Milan Sima, a Czech journalist on assignment in Sukkur, a large city in northern Sindh Province, said he saw people fighting over the little aid that was available.

"We witnessed that some there wasn't enough food for some of them. Then they brought them blankets -- these people have nothing so they fought to get one blanket -- the government car that had brought the aid had to leave because there was such a [chaos]," he told RFE/RL.

"It was so disorganized, they didn't even manage to distribute all the blankets. They had to leave because of the crisis situation that ruled there, I almost got beaten up there," he added.

Sima said he had asked an aid coordinator if people could expect to receive fresh water, or any kind of help, from the government and was told that the aid worker had nothing to offer "but moral support."

Pakistan's 'Hour Of Need'

In an emotional speech at the UN, Pakistani Foreign Minister Shah Mahmood Qureshi said his country was facing "a natural calamity of unprecedented proportions."

"Pakistanis are a resilient people. We are no strangers to challenges and difficulties," he said. "This is a nation that suffered the ravages of the 2005 earthquake and bravely bore the loss of 80,000 of our brethren. We are the people who have borne the brunt of the international fight against terrorism and extremism with relentless courage and determination."

But now, he said, Pakistan is looking to the international community in its "hour of need."

"We are the people that the international community looks towards as a bulwark against terrorism and extremism," he said. “This is the nation that now looks towards the international community to show a similar determination and humanity in its hour of need."

The UN has made a flash appeal for aid to its members to give as generously as they can, but the response has been much less than it was for other recent natural disasters, like the South Asian tsunami and Haiti earthquake.

Islamist Threat

UN Secretary-General Ban Ki-moon said the international community is "is only now beginning to understand the true scope of this disaster," and that the floodwaters were "a slow-motion tsunami" whose destructive power would continue to grow.

"International humanitarian organizations are straining every muscle to deliver," Ban said. "But they need massive additional support. Eight million people need food, water, and shelter. Fourteen million need health care with a special emphasis on children and pregnant women."

The Asian Development Bank has just announced it would redirect $2 billion of existing and planned loans for reconstruction. Saudi Arabia said it would donate $80 million, making it the second largest donor, behind the United States. The EU has pledged to send an additional $38 million on top of a previous package of some $50 million worth of aid.

### WORK TASK
In the excerpt on aid to Pakistan, how much did Saudi Arabia say it would donate?

### DATA FOR ANALYSIS
Relaxed structures from a DFT study of Al substituting for Ni at the asymmetric 52.2° grain boundary (3 -4 0)/(2 -11 10) (Σ75) in CsCl-type NiAl

They can include metastable forms and reference structures, such as a clean host or a free molecule. Learned potentials proposed many of the starting structures, and made any amorphous part.

A form of the boundary (Al161Ni153), relaxed in r2SCAN:
314
Lattice="8.5913 0 -0.0068 -2.8638 14.3188 0.0091 2.0995 -1.152 30.7808" pbc="T T T"
Al 0 0 0
Al 2.869 -0.001 -0.004
Al 5.699 0.015 -0.003
Ni -1.433 12.318 0.239
Ni 1.427 12.311 0.239
Ni 4.285 12.318 0.241
Al -0.012 10.311 0.623
Al 2.868 10.311 0.63
Al 5.718 10.315 0.622
Ni 4.3 8.317 0.945
Ni -1.427 8.3 0.959
Ni 1.425 8.321 0.973
Al 0.013 6.297 1.09
Al 2.867 6.305 1.093
Al 5.736 6.3 1.082
Ni 1.453 4.288 1.342
Ni 4.298 4.294 1.35
Ni 7.162 4.295 1.346
Al -0.001 2.294 1.725
Al 2.867 2.293 1.749
Al 5.723 2.297 1.75
Ni 1.424 0.308 2.029
Ni 4.295 0.278 2.045
Ni 7.131 0.306 2.033
Al -0.022 12.606 2.243
Al 2.852 12.596 2.235
Al 5.708 12.615 2.248
Ni -1.468 10.612 2.61
Ni 1.424 10.587 2.591
Ni 4.319 10.603 2.652
Al -0.003 8.599 3.007
Al 2.869 8.614 2.965
Al 5.76 8.619 2.975
Ni 1.434 6.597 3.122
Ni 4.331 6.626 3.074
Ni 7.189 6.57 3.093
Al 0.041 4.57 3.306
Al 2.911 4.582 3.334
Al 5.724 4.587 3.32
Ni 1.393 2.566 3.768
Ni 4.298 2.611 3.798
Ni 7.185 2.601 3.762
Al 2.867 0.627 4.038
Al 8.528 0.624 4.014
Al 5.683 0.629 4.082
Ni -1.477 12.94 4.218
Ni 1.411 12.868 4.183
Ni 4.24 12.935 4.197
Al -0.064 10.891 4.527
Al 2.887 10.893 4.583
Al 5.688 10.873 4.695
Al 2.921 6.821 5.06
Al 5.788 6.9 5.087
Ni 4.324 8.843 5.069
Ni 1.517 4.807 5.19
Ni 7.194 4.818 5.159
Al 0.01 6.807 5.197
Ni -1.377 8.945 5.191
Ni 1.485 8.87 5.159
Ni 4.378 4.888 5.333
Al 5.753 2.963 5.743
Al 2.821 2.832 5.767
Ni 1.286 0.907 5.988
Al -0.051 2.952 6.046
Al 5.635 13.218 6.122
Ni 7.057 0.907 6.171
Ni 4.314 1.103 6.247
Al 2.733 13.226 6.198
Al -0.055 13.377 6.155
Ni 1.305 11.332 6.306
Ni -1.407 11.304 6.552
Al 3.027 9.564 7.033
Ni 4.254 6.806 7.116
Ni 0.256 5.145 7.182
Al 6.427 5.504 7.211
Al 2.811 4.888 7.296
Al 5.83 8.747 7.279
Al 0.2 9.57 7.287
Al 1.674 7.208 7.372
Ni -0.736 7.481 7.453
Al 5.089 11.212 7.936
Al 2.26 0.849 8.241
Ni 2.751 11.771 8.184
Ni -1.998 13.177 8.243
Ni 8.425 1.42 8.333
Al 0.236 12.124 8.309
Al 4.122 13.777 8.33
Ni 4.512 -0.134 8.361
Al 5.905 1.99 8.371
Ni 3.531 2.864 8.557
Al 1.061 3.487 8.743
Ni 7.226 4.053 8.948
Al 4.792 4.839 9.075
Ni 6.074 6.897 9.222
Al 0.024 6.122 9.289
Al 3.729 7.505 9.339
Ni 1.39 8.277 9.467
Al -0.967 8.778 9.606
Ni 5.308 9.479 9.731
Al 2.966 10.131 9.849
Al 6.831 11.44 10.006
Ni 0.6 10.683 10.06
Ni 4.471 12.123 10.128
Ni -0.308 13.464 10.249
Al 8.774 -0.148 10.327
Al 2.062 12.755 10.26
Ni 6.349 0.467 10.413
Al 3.975 1.15 10.425
Ni 1.601 1.855 10.476
Al 7.781 2.429 10.624
Ni 5.401 3.11 10.672
Al 2.955 3.87 10.807
Ni 0.517 4.476 11.025
Al 6.725 5.178 11.072
Ni 4.362 5.906 11.209
Al 1.965 6.503 11.232
Ni -0.419 7.148 11.425
Al 5.803 7.849 11.505
Ni 3.438 8.502 11.585
Al 1.039 9.112 11.775
Ni 7.258 9.828 11.817
Al 4.868 10.509 11.921
Ni 2.462 11.132 12.053
Al 0.086 11.854 12.113
Ni 6.288 12.53 12.147
Ni 4.365 -0.46 12.343
Al 3.909 13.175 12.272
Al 2.008 0.222 12.405
Ni 8.199 0.862 12.499
Al 5.818 1.531 12.58
Ni 3.443 2.221 12.616
Al 1.062 2.848 12.764
Ni 7.259 3.513 12.84
Al 4.866 4.197 12.938
Ni 2.478 4.875 13.045
Al 0.081 5.529 13.204
Ni 6.27 6.21 13.274
Al 3.896 6.889 13.409
Ni 1.525 7.513 13.513
Al 7.714 8.207 13.618
Ni 5.331 8.898 13.708
Al 2.94 9.532 13.826
Ni 0.543 10.222 13.917
Al 6.754 10.903 13.988
Ni 4.354 11.546 14.095
Al 1.979 12.226 14.19
Ni -0.406 12.916 14.262
Al 5.803 13.557 14.338
Ni 6.272 -0.101 14.429
Al 3.901 0.598 14.507
Ni 1.508 1.238 14.611
Al 7.725 1.901 14.687
Ni 5.361 2.592 14.766
Al 2.961 3.246 14.856
Ni 0.573 3.889 14.987
Al 6.778 4.587 15.068
Ni 4.395 5.25 15.164
Al 1.997 5.906 15.288
Ni 8.197 6.591 15.385
Al 5.806 7.276 15.495
Ni 3.408 7.932 15.619
Al 1.025 8.594 15.715
Ni 7.23 9.293 15.796
Al 4.841 9.936 15.928
Ni 2.442 10.59 16.017
Al 0.077 11.281 16.096
Ni 6.295 11.943 16.172
Al 3.902 12.583 16.276
Al 2 -0.375 16.445
Ni 1.531 13.282 16.354
Ni 8.209 0.266 16.521
Al 5.824 0.956 16.593
Ni 3.448 1.636 16.688
Al 1.049 2.278 16.795
Ni 7.26 2.96 16.866
Al 4.863 3.649 16.957
Ni 2.472 4.284 17.075
Al 0.089 4.974 17.165
Ni 6.278 5.668 17.27
Al 3.907 6.292 17.374
Ni 1.533 6.972 17.509
Al 7.722 7.652 17.579
Ni 5.324 8.306 17.738
Al 2.937 8.985 17.845
Ni 0.544 9.668 17.944
Al 6.74 10.333 18.019
Ni 4.36 10.961 18.167
Al 1.985 11.651 18.203
Ni -0.396 12.32 18.284
Ni 6.301 -0.678 18.431
Al 5.795 12.959 18.378
Al 3.894 0.007 18.511
Ni 1.514 0.651 18.636
Al 7.716 1.328 18.67
Ni 5.34 2.049 18.73
Al 2.935 2.673 18.862
Ni 0.545 3.353 18.966
Al 6.764 4.069 19.008
Ni 4.365 4.679 19.198
Al 1.999 5.332 19.278
Ni 8.221 6.033 19.358
Al 5.838 6.679 19.551
Ni 3.441 7.276 19.574
Al 1.078 8.003 19.711
Ni 7.286 8.706 19.758
Al 4.847 9.311 19.976
Ni 2.402 10.071 20.111
Al 0.022 10.753 20.159
Ni 6.202 11.326 20.307
Al 3.828 12.031 20.358
Ni 1.454 12.715 20.37
Ni 8.111 -0.283 20.534
Al 5.741 0.426 20.523
Al -0.971 13.33 20.456
Ni 3.331 1.059 20.655
Ni 7.203 2.499 20.723
Al 0.972 1.742 20.777
Al 4.837 3.05 20.934
Ni 2.495 3.703 21.052
Al 8.77 4.403 21.177
Ni 6.413 4.904 21.316
Al 4.074 5.677 21.444
Al 7.779 7.059 21.494
Ni 1.729 6.284 21.561
Al 3.01 8.343 21.708
Ni 0.577 9.128 21.835
Al 6.742 9.695 22.04
Ni 4.272 10.317 22.226
Al 1.898 11.191 22.412
Ni 3.291 13.315 22.422
Al 3.681 -0.596 22.453
Ni 9.8 0.004 22.54
Al 7.567 1.058 22.474
Ni -0.622 11.761 22.45
Al 5.543 12.333 22.542
Ni 5.052 1.41 22.599
Al 2.714 1.969 22.847
Ni 8.539 5.701 23.33
Al 6.129 5.973 23.411
Al 7.603 3.611 23.496
Al 1.973 4.434 23.504
Al 4.992 8.293 23.487
Al 1.375 7.677 23.572
Ni 7.547 8.037 23.601
Al 4.776 3.617 23.75
Ni 3.549 6.376 23.667
Ni 9.21 1.877 24.231
Ni 6.498 1.849 24.477
Ni 3.489 12.078 24.536
Al 7.858 -0.195 24.628
Al 5.07 -0.045 24.585
Ni 0.746 12.274 24.612
Al 2.168 -0.037 24.661
Al 7.854 10.23 24.737
Ni 6.517 12.274 24.795
Al 2.05 10.219 25.04
Al 4.982 10.35 25.016
Ni 3.425 8.294 25.45
Ni 9.18 4.237 25.592
Ni 6.317 4.312 25.624
Al 7.792 6.374 25.586
Ni 0.609 8.363 25.624
Ni 6.286 8.375 25.593
Ni 3.479 4.338 25.714
Al 2.015 6.281 25.696
Al 4.882 6.361 25.723
Al 2.115 2.309 26.088
Al 4.916 2.289 26.2
Al 7.867 2.29 26.256
Ni 3.563 0.246 26.586
Ni 9.28 0.241 26.565
Ni 6.392 0.314 26.6
Al 2.119 12.552 26.701
Al 4.936 12.554 26.745
Al -0.726 12.558 26.769
Ni 0.618 10.58 27.021
Ni 3.505 10.57 26.985
Ni 6.41 10.616 27.015
Al 4.891 8.599 27.449
Al 2.079 8.594 27.463
Al 7.762 8.611 27.477
Ni 0.614 6.611 27.69
Ni 3.472 6.556 27.71
Ni 6.369 6.585 27.661
Al 2.043 4.563 27.808
Al 4.934 4.568 27.818
Al 7.805 4.582 27.776
Ni 3.484 2.578 28.131
Ni 6.379 2.595 28.192
Ni 9.271 2.569 28.173
Al 2.094 0.566 28.535
Al 4.951 0.586 28.548
Al 7.825 0.576 28.54
Ni 0.672 12.876 28.75
Ni 3.508 12.903 28.738
Ni 6.379 12.873 28.754
Al 2.08 10.885 29.033
Al 4.935 10.889 29.034
Al 7.804 10.887 29.058
Ni 0.64 8.887 29.437
Ni 3.504 8.888 29.433
Ni 6.35 8.894 29.441
Al 2.067 6.882 29.701
Al 4.936 6.877 29.69
Al 7.79 6.885 29.693
Ni 3.503 4.865 29.838
Ni 6.378 4.861 29.81
Ni 9.23 4.881 29.824
Al 2.085 2.867 30.161
Al 4.935 2.871 30.153
Al 7.815 2.871 30.16
Ni 3.518 0.864 30.542
Ni 6.375 0.87 30.544
Ni 9.236 0.864 30.544

A form of the boundary (Al161Ni153), relaxed in r2SCAN:
314
Lattice="8.5913 0 -0.0091 -2.8638 14.3188 0.0045 2.1141 -1.1472 30.7819" pbc="T T T"
Al 0 0 0
Al 2.868 -0.001 0
Al 5.69 0.004 -0.002
Ni -1.433 12.318 0.239
Ni 1.428 12.311 0.24
Ni 4.286 12.317 0.242
Al -0.013 10.311 0.623
Al 2.868 10.311 0.63
Al 5.719 10.315 0.622
Ni 4.3 8.317 0.944
Ni -1.427 8.3 0.958
Ni 1.425 8.321 0.971
Al 0.013 6.297 1.091
Al 2.867 6.305 1.093
Al 5.736 6.3 1.083
Ni 1.453 4.288 1.341
Ni 4.298 4.294 1.349
Ni 7.162 4.295 1.347
Al -0.001 2.295 1.725
Al 2.868 2.292 1.749
Al 5.723 2.296 1.749
Ni 1.424 0.309 2.029
Ni 4.295 0.278 2.046
Ni 7.131 0.306 2.034
Al -0.023 12.606 2.243
Al 2.852 12.597 2.235
Al 5.709 12.615 2.248
Ni -1.468 10.612 2.61
Ni 1.424 10.587 2.591
Ni 4.319 10.604 2.65
Al -0.002 8.599 3.006
Al 2.869 8.614 2.964
Al 5.76 8.618 2.975
Ni 1.435 6.597 3.123
Ni 4.33 6.626 3.074
Ni 7.189 6.57 3.093
Al 0.041 4.569 3.307
Al 2.912 4.581 3.333
Al 5.724 4.587 3.32
Ni 1.394 2.566 3.768
Ni 4.299 2.611 3.796
Ni 7.183 2.601 3.761
Al 2.868 0.627 4.038
Al 8.528 0.624 4.015
Al 5.684 0.629 4.083
Ni -1.478 12.94 4.219
Ni 1.412 12.867 4.183
Ni 4.241 12.936 4.199
Al -0.064 10.891 4.526
Al 2.888 10.893 4.582
Al 5.687 10.873 4.695
Al 2.921 6.821 5.061
Al 5.787 6.899 5.087
Ni 4.323 8.842 5.068
Ni 1.519 4.805 5.19
Ni 7.193 4.817 5.159
Al 0.011 6.806 5.198
Ni -1.38 8.943 5.187
Ni 1.486 8.87 5.156
Ni 4.378 4.887 5.334
Al 5.752 2.961 5.743
Al 2.824 2.833 5.767
Ni 1.291 0.908 5.987
Al -0.05 2.951 6.046
Al 5.637 13.221 6.124
Ni 7.056 0.906 6.173
Al 2.734 13.225 6.198
Al -0.053 13.374 6.155
Ni 4.313 1.103 6.252
Ni 1.306 11.331 6.306
Ni -1.407 11.305 6.55
Al 3.025 9.565 7.031
Ni 4.255 6.803 7.117
Ni 0.258 5.142 7.182
Al 6.428 5.502 7.211
Al 2.811 4.887 7.298
Al 5.83 8.743 7.28
Al 0.196 9.567 7.274
Al 1.676 7.208 7.375
Ni -0.734 7.479 7.455
Al 5.09 11.209 7.936
Al 2.26 0.845 8.242
Ni 2.752 11.769 8.185
Ni -1.998 13.172 8.247
Ni 8.426 1.417 8.331
Al 0.237 12.119 8.309
Al 4.123 13.775 8.331
Ni 4.513 -0.136 8.361
Al 5.905 1.989 8.372
Ni 3.531 2.861 8.558
Al 1.063 3.484 8.743
Ni 7.227 4.05 8.948
Al 4.794 4.836 9.075
Ni 6.077 6.894 9.223
Al 0.027 6.119 9.289
Al 3.732 7.5 9.34
Ni 1.394 8.271 9.473
Al -0.963 8.777 9.604
Ni 5.313 9.477 9.733
Al 2.969 10.128 9.848
Al 6.834 11.436 10.008
Ni 0.605 10.682 10.062
Ni 4.475 12.12 10.127
Ni -0.305 13.46 10.249
Al 8.776 -0.151 10.328
Al 2.064 12.753 10.26
Ni 6.35 0.464 10.415
Al 3.976 1.148 10.426
Ni 1.602 1.853 10.475
Al 7.782 2.426 10.625
Ni 5.403 3.107 10.673
Al 2.958 3.867 10.808
Ni 0.519 4.473 11.025
Al 6.728 5.175 11.072
Ni 4.365 5.903 11.21
Al 1.968 6.499 11.233
Ni -0.416 7.146 11.423
Al 5.807 7.846 11.505
Ni 3.441 8.499 11.585
Al 1.042 9.109 11.777
Ni 7.261 9.824 11.818
Al 4.871 10.506 11.922
Ni 2.465 11.13 12.053
Al 0.089 11.851 12.114
Ni 6.292 12.527 12.149
Al 3.912 13.171 12.273
Al 2.01 0.219 12.405
Ni 1.504 13.857 12.352
Ni 8.201 0.858 12.499
Al 5.821 1.528 12.581
Ni 3.445 2.218 12.618
Al 1.065 2.845 12.765
Ni 7.261 3.51 12.841
Al 4.869 4.194 12.939
Ni 2.481 4.872 13.046
Al 0.083 5.526 13.204
Ni 6.273 6.207 13.274
Al 3.898 6.886 13.41
Ni 1.527 7.509 13.515
Al 7.717 8.204 13.619
Ni 5.334 8.894 13.708
Al 2.943 9.529 13.826
Ni 0.546 10.219 13.918
Al 6.757 10.9 13.989
Ni 4.357 11.543 14.095
Al 1.982 12.223 14.19
Ni -0.404 12.912 14.262
Al 5.806 13.554 14.339
Ni 6.275 -0.104 14.43
Al 3.903 0.594 14.508
Ni 1.511 1.235 14.61
Al 7.728 1.897 14.687
Ni 5.363 2.588 14.767
Al 2.964 3.242 14.857
Ni 0.576 3.885 14.988
Al 6.781 4.584 15.069
Ni 4.398 5.247 15.165
Al 2 5.902 15.289
Ni 8.2 6.587 15.383
Al 5.809 7.272 15.495
Ni 3.411 7.928 15.619
Al 1.028 8.591 15.716
Ni 7.233 9.29 15.796
Al 4.844 9.933 15.927
Ni 2.446 10.587 16.017
Al 0.081 11.278 16.097
Ni 6.298 11.94 16.174
Al 3.905 12.58 16.277
Al 2.003 -0.379 16.445
Ni 1.534 13.279 16.354
Ni 8.213 0.263 16.522
Al 5.827 0.952 16.594
Ni 3.452 1.632 16.689
Al 1.052 2.275 16.796
Ni 7.263 2.956 16.866
Al 4.866 3.646 16.958
Ni 2.475 4.281 17.076
Al 0.092 4.971 17.166
Ni 6.282 5.665 17.269
Al 3.911 6.289 17.375
Ni 1.536 6.968 17.51
Al 7.726 7.648 17.58
Ni 5.328 8.303 17.739
Al 2.94 8.981 17.846
Ni 0.548 9.665 17.944
Al 6.744 10.329 18.02
Ni 4.364 10.957 18.166
Al 1.988 11.647 18.203
Ni -0.392 12.317 18.286
Ni 6.305 -0.682 18.433
Al 5.799 12.955 18.38
Al 3.897 0.003 18.512
Ni 1.517 0.648 18.636
Al 7.72 1.324 18.67
Ni 5.344 2.045 18.731
Al 2.938 2.669 18.862
Ni 0.548 3.35 18.967
Al 6.767 4.065 19.008
Ni 4.368 4.675 19.2
Al 2.002 5.329 19.279
Ni 8.225 6.028 19.361
Al 5.84 6.676 19.551
Ni 3.444 7.272 19.574
Al 1.081 8 19.712
Ni 7.29 8.702 19.759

### WORKED SOLUTION
$80 million